User:Mnyromyr:BayesFacts

From MozillaWiki
Jump to: navigation, search

← back to User:Mnyromyr

This page tries to assemble some facts about the way the Bayesian junk filter works in SeaMonkey/Thunderbird, as seen from a programmer's perspective. It does not intend to explain how to set it up or use it, see your applications's help for that.

Basics

  • Messages are split into tokens, usually devided by whitespace, but we also generate special tokens for headers, attachments, etc.
  • For each token, we store the number of its occurences in good ("ham") and bad ("junk") messages in the training.dat file.
    This data is used later by the Bayesian filter to decide whether an entire message itself is good or bad.
  • For each message, we store its "junkscore" (currently either "0" or "100" or "") and the "junkscoreorigin" (currently either "plugin" or "user") as a string property on its nsMsgHdr.
    A junkscore of "100" means bad ("junk"), a junkscore of "0" means good ("ham"), the empty junkscore denotes a message whose junk state hasn't been set yet, neither by the Bayesian filter nor manually. The junkscoreorigin "plugin" is set by the Bayesian filter, "user" is set for manually set junk states.
  • The default UI hides the difference between good, bad and unclassified by showing both good and unclassified messages as non-junk and only bad ones as junk. This means that usually only by correcting "false positives" (messages incorrectly determined to be junk by the Bayesian filter) good tokens are created. This leads to tokens considered more bad than they actually are.

Manual junk state marking

Hitting J or Shift-J will basically call JunkSelectedMessages, which in turn will go down into the backend to nsMsgDBView::SetAsJunkByIndex. From there, nsBayesianFilter::SetMessageClassification is called, which updates the token counts according to the requested junk state.
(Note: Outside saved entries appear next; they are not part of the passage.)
Relaxed structures from a DFT study of the reaction SnH4(g) → SnH3* + H* (dissociative adsorption) at neighbouring atoms of two dimers in one row (bare Ge and bare Ge) on clean Ge(001)-2×1

They can include metastable forms and reference structures, such as a clean host or a free molecule. Learned potentials proposed many of the starting structures, and made any amorphous part.

A slab (Ge112H36Sn), relaxed in r2SCAN+rVV10 with the first 64 atoms held:
149
Lattice="16.001 0 0 0 16.001 0 0 0 25" pbc="T T F"
H 2 0.829 6
H 6 0.829 6
H 10.001 0.829 6
H 14.001 0.829 6
H 2 3.171 6
H 6 3.171 6
H 10.001 3.171 6
H 14.001 3.171 6
H 2 4.829 6
H 6 4.829 6
H 10.001 4.829 6
H 14.001 4.829 6
H 2 7.171 6
H 6 7.171 6
H 10.001 7.171 6
H 14.001 7.171 6
H 2 8.83 6
H 6 8.83 6
H 10.001 8.83 6
H 14.001 8.83 6
H 2 11.172 6
H 6 11.172 6
H 10.001 11.172 6
H 14.001 11.172 6
H 2 12.83 6
H 6 12.83 6
H 10.001 12.83 6
H 14.001 12.83 6
H 2 15.172 6
H 6 15.172 6
H 10.001 15.172 6
H 14.001 15.172 6
Ge 2 2 7
Ge 6 2 7
Ge 10.001 2 7
Ge 14.001 2 7
Ge 2 6 7
Ge 6 6 7
Ge 10.001 6 7
Ge 14.001 6 7
Ge 2 10.001 7
Ge 6 10.001 7
Ge 10.001 10.001 7
Ge 14.001 10.001 7
Ge 2 14.001 7
Ge 6 14.001 7
Ge 10.001 14.001 7
Ge 14.001 14.001 7
Ge 0 2 8.414
Ge 4 2 8.414
Ge 8.001 2 8.414
Ge 12.001 2 8.414
Ge 0 6 8.414
Ge 4 6 8.414
Ge 8.001 6 8.414
Ge 12.001 6 8.414
Ge 0 10.001 8.414
Ge 4 10.001 8.414
Ge 8.001 10.001 8.414
Ge 12.001 10.001 8.414
Ge 0 14.001 8.414
Ge 4 14.001 8.414
Ge 8.001 14.001 8.414
Ge 12.001 14.001 8.414
Ge 4.069 0 9.826
Ge 7.993 0 9.82
Ge 12.059 0 9.821
Ge 15.983 0 9.831
Ge 4.025 4.002 9.829
Ge 7.955 3.999 9.821
Ge 12.003 3.997 9.821
Ge 15.926 4 9.824
Ge 4.074 8 9.822
Ge 8.003 8.001 9.824
Ge 12.049 8 9.823
Ge 15.968 8.001 9.822
Ge 4.026 11.998 9.829
Ge 7.956 12.003 9.822
Ge 12.004 12.004 9.821
Ge 15.927 12.001 9.824
Ge 2.037 0 11.147
Ge 10.03 0.001 11.145
Ge 1.963 3.989 11.133
Ge 2.025 8.001 11.117
Ge 1.964 12.009 11.134
Ge 9.977 4.012 11.161
Ge 10.034 8.001 11.167
Ge 9.977 11.989 11.161
Ge 6.037 0 11.327
Ge 14.023 0 11.334
Ge 5.991 4.001 11.325
Ge 13.956 3.998 11.326
Ge 6.041 8.001 11.325
Ge 14.014 8.001 11.331
Ge 5.991 12.001 11.326
Ge 13.956 12.004 11.326
Ge 1.994 2.003 12.544
Ge 10.001 1.997 12.53
Ge 1.993 6.006 12.503
Ge 9.972 5.999 12.548
Ge 1.996 9.993 12.509
Ge 1.995 13.996 12.541
Ge 10.002 14.004 12.527
Ge 9.972 10.003 12.551
Ge 6.026 2.001 12.785
Ge 13.971 2.002 12.793
Ge 6.09 5.998 12.783
Ge 13.938 5.996 12.789
Ge 6.09 10.003 12.783
Ge 13.938 10.006 12.788
Ge 6.026 14.001 12.787
Ge 13.971 14.001 12.794
Ge 3.956 6.013 14.031
Ge 3.958 9.993 14.037
Ge 3.935 1.859 14.119
Ge 11.891 1.877 14.143
Ge 0.065 2.119 14.125
Ge 8.099 2.136 14.138
Ge 0.054 5.831 14.084
Ge 0.053 10.169 14.084
Ge 0.067 13.881 14.121
Ge 8.101 13.863 14.136
Ge 3.934 14.148 14.119
Ge 11.89 14.125 14.142
Ge 8.145 5.951 14.164
Ge 11.871 6.162 14.157
Ge 11.872 9.839 14.158
Ge 8.144 10.048 14.165
Ge 0.981 0 14.916
Ge 8.986 -0.001 14.918
Ge 2.999 3.954 14.93
Ge 10.984 4.017 14.904
Ge 0.784 8.001 14.903
Ge 10.985 11.985 14.903
Ge 2.999 12.054 14.933
Ge 3.256 8.002 15.297
Ge 8.794 7.999 15.363
Ge 3.376 0.002 15.735
Ge 0.602 3.997 15.736
Ge 8.608 4.023 15.726
Ge 0.6 12.006 15.735
Ge 8.608 11.977 15.726
Ge 11.375 0.001 15.752
Ge 11.346 8.001 15.815
H 8.082 7.997 16.738
Sn 4.071 7.967 17.782
H 5.023 6.563 18.003
H 5.006 9.368 18.074
H 2.742 7.93 18.857

A slab (Ge112H36Sn), relaxed in r2SCAN+rVV10 with the first 64 atoms held:
149
Lattice="16.001 0 0 0 16.001 0 0 0 25" pbc="T T F"
H 2 0.829 6
H 6 0.829 6
H 10.001 0.829 6
H 14.001 0.829 6
H 2 3.171 6
H 6 3.171 6
H 10.001 3.171 6
H 14.001 3.171 6
H 2 4.829 6
H 6 4.829 6
H 10.001 4.829 6
H 14.001 4.829 6
H 2 7.171 6
H 6 7.171 6
H 10.001 7.171 6
H 14.001 7.171 6
H 2 8.83 6
H 6 8.83 6
H 10.001 8.83 6
H 14.001 8.83 6
H 2 11.172 6
H 6 11.172 6
H 10.001 11.172 6
H 14.001 11.172 6
H 2 12.83 6
H 6 12.83 6
H 10.001 12.83 6
H 14.001 12.83 6
H 2 15.172 6
H 6 15.172 6
H 10.001 15.172 6
H 14.001 15.172 6
Ge 2 2 7
Ge 6 2 7
Ge 10.001 2 7
Ge 14.001 2 7
Ge 2 6 7
Ge 6 6 7
Ge 10.001 6 7
Ge 14.001 6 7
Ge 2 10.001 7
Ge 6 10.001 7
Ge 10.001 10.001 7
Ge 14.001 10.001 7
Ge 2 14.001 7
Ge 6 14.001 7
Ge 10.001 14.001 7
Ge 14.001 14.001 7
Ge 0 2 8.414
Ge 4 2 8.414
Ge 8.001 2 8.414
Ge 12.001 2 8.414
Ge 0 6 8.414
Ge 4 6 8.414
Ge 8.001 6 8.414
Ge 12.001 6 8.414
Ge 0 10.001 8.414
Ge 4 10.001 8.414
Ge 8.001 10.001 8.414
Ge 12.001 10.001 8.414
Ge 0 14.001 8.414
Ge 4 14.001 8.414
Ge 8.001 14.001 8.414
Ge 12.001 14.001 8.414
Ge 4.069 0 9.826
Ge 7.993 0 9.82
Ge 12.06 0 9.822
Ge 15.983 0 9.831
Ge 4.025 4.003 9.829
Ge 7.956 3.999 9.821
Ge 12.004 3.997 9.821
Ge 15.926 4.001 9.824
Ge 4.075 8 9.821
Ge 8.004 8.001 9.824
Ge 12.049 8 9.824
Ge 15.967 8.001 9.822
Ge 4.025 11.998 9.829
Ge 7.956 12.003 9.822
Ge 12.004 12.004 9.821
Ge 15.926 12.001 9.824
Ge 2.037 0.001 11.147
Ge 10.031 0.001 11.144
Ge 1.963 3.989 11.134
Ge 2.025 8.001 11.115
Ge 1.963 12.011 11.133
Ge 9.977 4.012 11.162
Ge 10.034 8.001 11.167
Ge 9.977 11.988 11.161
Ge 6.037 0 11.326
Ge 14.023 0.001 11.334
Ge 5.991 4 11.325
Ge 13.957 3.998 11.327
Ge 6.042 8.001 11.324
Ge 14.014 8.001 11.331
Ge 5.991 12.002 11.325
Ge 13.956 12.004 11.327
Ge 1.993 2.003 12.545
Ge 10.001 1.997 12.53
Ge 1.994 6.007 12.503
Ge 9.973 5.999 12.55
Ge 1.995 9.993 12.506
Ge 1.993 13.997 12.541
Ge 10.002 14.004 12.527
Ge 9.972 10.003 12.552
Ge 6.025 2.001 12.785
Ge 13.974 2.001 12.795
Ge 6.091 5.999 12.782
Ge 13.94 5.996 12.79
Ge 6.09 10.003 12.782
Ge 13.939 10.006 12.788
Ge 6.026 14.001 12.787
Ge 13.971 14.001 12.795
Ge 3.957 6.013 14.031
Ge 3.957 9.993 14.034
Ge 3.935 1.859 14.119
Ge 11.892 1.877 14.142
Ge 0.067 2.122 14.128
Ge 8.099 2.136 14.137
Ge 0.055 5.829 14.085
Ge 0.054 10.169 14.084
Ge 0.067 13.88 14.123
Ge 8.102 13.863 14.136
Ge 3.934 14.149 14.118
Ge 11.89 14.125 14.142
Ge 8.144 5.951 14.165
Ge 11.872 6.162 14.157
Ge 11.872 9.839 14.158
Ge 8.143 10.047 14.166
Ge 0.98 -0.001 14.916
Ge 8.987 -0.001 14.917
Ge 2.999 3.954 14.928
Ge 10.986 4.016 14.903
Ge 0.786 8 14.9
Ge 10.985 11.985 14.903
Ge 2.997 12.054 14.927
Ge 3.259 8.002 15.298
Ge 8.794 7.999 15.366
Ge 3.376 0.002 15.736
Ge 0.605 3.999 15.742
Ge 8.61 4.022 15.725
Ge 0.602 12.003 15.737
Ge 8.609 11.977 15.725
Ge 11.375 0 15.752
Ge 11.346 8.001 15.816
H 8.077 7.999 16.738
Sn 4.095 7.984 17.775
H 5.041 6.58 18.013
H 5.04 9.385 18.032
H 2.77 7.976 18.853

A slab (Ge112H38Sn), relaxed in r2SCAN+rVV10 with the first 64 atoms held:
151
Lattice="16.001 0 0 0 16.001 0 0 0 25" pbc="T T F"
H 2 0.829 6
H 6 0.829 6
H 10.001 0.829 6
H 14.001 0.829 6
H 2 3.171 6
H 6 3.171 6
H 10.001 3.171 6
H 14.001 3.171 6
H 2 4.829 6
H 6 4.829 6
H 10.001 4.829 6
H 14.001 4.829 6
H 2 7.171 6
H 6 7.171 6
H 10.001 7.171 6
H 14.001 7.171 6
H 2 8.83 6
H 6 8.83 6
H 10.001 8.83 6
H 14.001 8.83 6
H 2 11.172 6
H 6 11.172 6
H 10.001 11.172 6
H 14.001 11.172 6
H 2 12.83 6
H 6 12.83 6
H 10.001 12.83 6
H 14.001 12.83 6
H 2 15.172 6
H 6 15.172 6
H 10.001 15.172 6
H 14.001 15.172 6
Ge 2 2 7
Ge 6 2 7
Ge 10.001 2 7
Ge 14.001 2 7
Ge 2 6 7
Ge 6 6 7
Ge 10.001 6 7
Ge 14.001 6 7
Ge 2 10.001 7
Ge 6 10.001 7
Ge 10.001 10.001 7
Ge 14.001 10.001 7
Ge 2 14.001 7
Ge 6 14.001 7
Ge 10.001 14.001 7
Ge 14.001 14.001 7
Ge 0 2 8.414
Ge 4 2 8.414
Ge 8.001 2 8.414
Ge 12.001 2 8.414
Ge 0 6 8.414
Ge 4 6 8.414
Ge 8.001 6 8.414
Ge 12.001 6 8.414
Ge 0 10.001 8.414
Ge 4 10.001 8.414
Ge 8.001 10.001 8.414
Ge 12.001 10.001 8.414
Ge 0 14.001 8.414
Ge 4 14.001 8.414
Ge 8.001 14.001 8.414
Ge 12.001 14.001 8.414
Ge 4.058 0.001 9.821
Ge 7.988 0.004 9.822
Ge 12.061 0.002 9.824
Ge 15.981 -0.001 9.829
Ge 4.02 4.001 9.829
Ge 7.943 3.999 9.826
Ge 12.013 3.996 9.822
Ge 15.943 3.999 9.822
Ge 4.059 7.999 9.824
Ge 7.98 7.999 9.819
Ge 12.049 8 9.821
Ge 15.984 8.002 9.827
Ge 4.015 12 9.825
Ge 7.953 12.001 9.822
Ge 12.021 12.003 9.818
Ge 15.94 12.002 9.823
Ge 2.029 -0.001 11.145
Ge 10.028 0.002 11.144
Ge 1.971 4.001 11.145
Ge 2.029 8.001 11.149
Ge 10.017 8 11.139
Ge 1.969 12 11.146
Ge 9.986 11.998 11.14
Ge 9.975 3.999 11.15
Ge 6.027 0.008 11.32
Ge 5.978 4.008 11.339
Ge 13.974 3.992 11.321
Ge 6.026 7.992 11.329
Ge 14.017 8.007 11.324
Ge 5.982 11.994 11.32
Ge 13.974 12.009 11.329
Ge 14.022 15.993 11.34
Ge 2 2 12.534
Ge 10 1.997 12.547
Ge 2 5.999 12.537
Ge 9.964 5.997 12.512
Ge 1.999 10.001 12.539
Ge 10.005 9.999 12.5
Ge 2.001 14.001 12.535
Ge 10.045 14.006 12.505
Ge 5.999 2.001 12.793
Ge 14.001 1.999 12.794
Ge 6.018 6.002 12.812
Ge 14.015 5.997 12.769
Ge 5.997 9.998 12.784
Ge 14 10.006 12.786
Ge 5.984 14.003 12.765
Ge 13.981 13.998 12.813
Ge 8.101 13.97 14.041
Ge 3.912 1.874 14.129
Ge 11.919 1.853 14.145
Ge 0.089 2.126 14.13
Ge 8.08 2.141 14.145
Ge 0.086 5.868 14.131
Ge 8.127 5.911 14.126
Ge 11.905 6.023 14.059
Ge 3.915 6.134 14.132
Ge 3.914 9.87 14.131
Ge 8.123 9.998 14.05
Ge 11.879 10.007 14.066
Ge 0.082 10.134 14.132
Ge 0.085 13.868 14.129
Ge 3.915 14.13 14.131
Ge 11.872 14.094 14.129
Ge 9.032 0.04 14.941
Ge 3.013 4.005 14.918
Ge 10.963 3.951 14.938
Ge 0.976 8.002 14.916
Ge 3.022 11.999 14.924
Ge 0.987 15.996 14.916
Ge 8.725 7.98 15.312
Ge 11.221 8.008 15.324
Ge 8.766 11.991 15.338
Ge 11.27 12.027 15.321
Ge 3.38 0.001 15.743
Ge 0.621 3.996 15.745
Ge 8.582 4.027 15.74
Ge 3.365 8.002 15.745
Ge 0.626 12.004 15.748
Ge 11.416 15.975 15.746
H 11.798 7.984 16.749
H 8.223 8.025 16.767
H 11.766 11.987 16.779
H 5.819 12.006 17.223
Sn 7.491 12.121 17.608
H 7.772 13.634 18.359
H 7.893 10.864 18.696

A slab (Ge112H36Sn), relaxed in r2SCAN+rVV10 with the first 64 atoms held:
149
Lattice="16.001 0 0 0 16.001 0 0 0 25" pbc="T T F"
H 2 0.829 6
H 6 0.829 6
H 10.001 0.829 6
H 14.001 0.829 6
H 2 3.171 6
H 6 3.171 6
H 10.001 3.171 6
H 14.001 3.171 6
H 2 4.829 6
H 6 4.829 6
H 10.001 4.829 6
H 14.001 4.829 6
H 2 7.171 6
H 6 7.171 6
H 10.001 7.171 6
H 14.001 7.171 6
H 2 8.83 6
H 6 8.83 6
H 10.001 8.83 6
H 14.001 8.83 6
H 2 11.172 6
H 6 11.172 6
H 10.001 11.172 6
H 14.001 11.172 6
H 2 12.83 6
H 6 12.83 6
H 10.001 12.83 6
H 14.001 12.83 6
H 2 15.172 6
H 6 15.172 6
H 10.001 15.172 6
H 14.001 15.172 6
Ge 2 2 7
Ge 6 2 7
Ge 10.001 2 7
Ge 14.001 2 7
Ge 2 6 7
Ge 6 6 7
Ge 10.001 6 7
Ge 14.001 6 7
Ge 2 10.001 7
Ge 6 10.001 7
Ge 10.001 10.001 7
Ge 14.001 10.001 7
Ge 2 14.001 7
Ge 6 14.001 7
Ge 10.001 14.001 7
Ge 14.001 14.001 7
Ge 0 2 8.414
Ge 4 2 8.414
Ge 8.001 2 8.414
Ge 12.001 2 8.414
Ge 0 6 8.414
Ge 4 6 8.414
Ge 8.001 6 8.414
Ge 12.001 6 8.414
Ge 0 10.001 8.414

Halfautomatical junk detection

"Tools→Run Junk Controls on Folder" calls analyzeMessageForJunk, which ends up in nsBayesianFilter::classifyMessage, where the junk state for a particular message will be determined: a junk probability is computed for each token, then the 150 most significant tokens (of length 3 to 13) are weighed by the chi square method to get the final junk state for the message. No token counts are changed.

Automatical junk detection

This works almost as in the halfautomatical case, just without frontend interaction: nsMsgDBFolder::CallFilterPlugins calls the virtual function SpamFilterClassifyMessage, which in turn just ends up in nsBayesianFilter::classifyMessage again...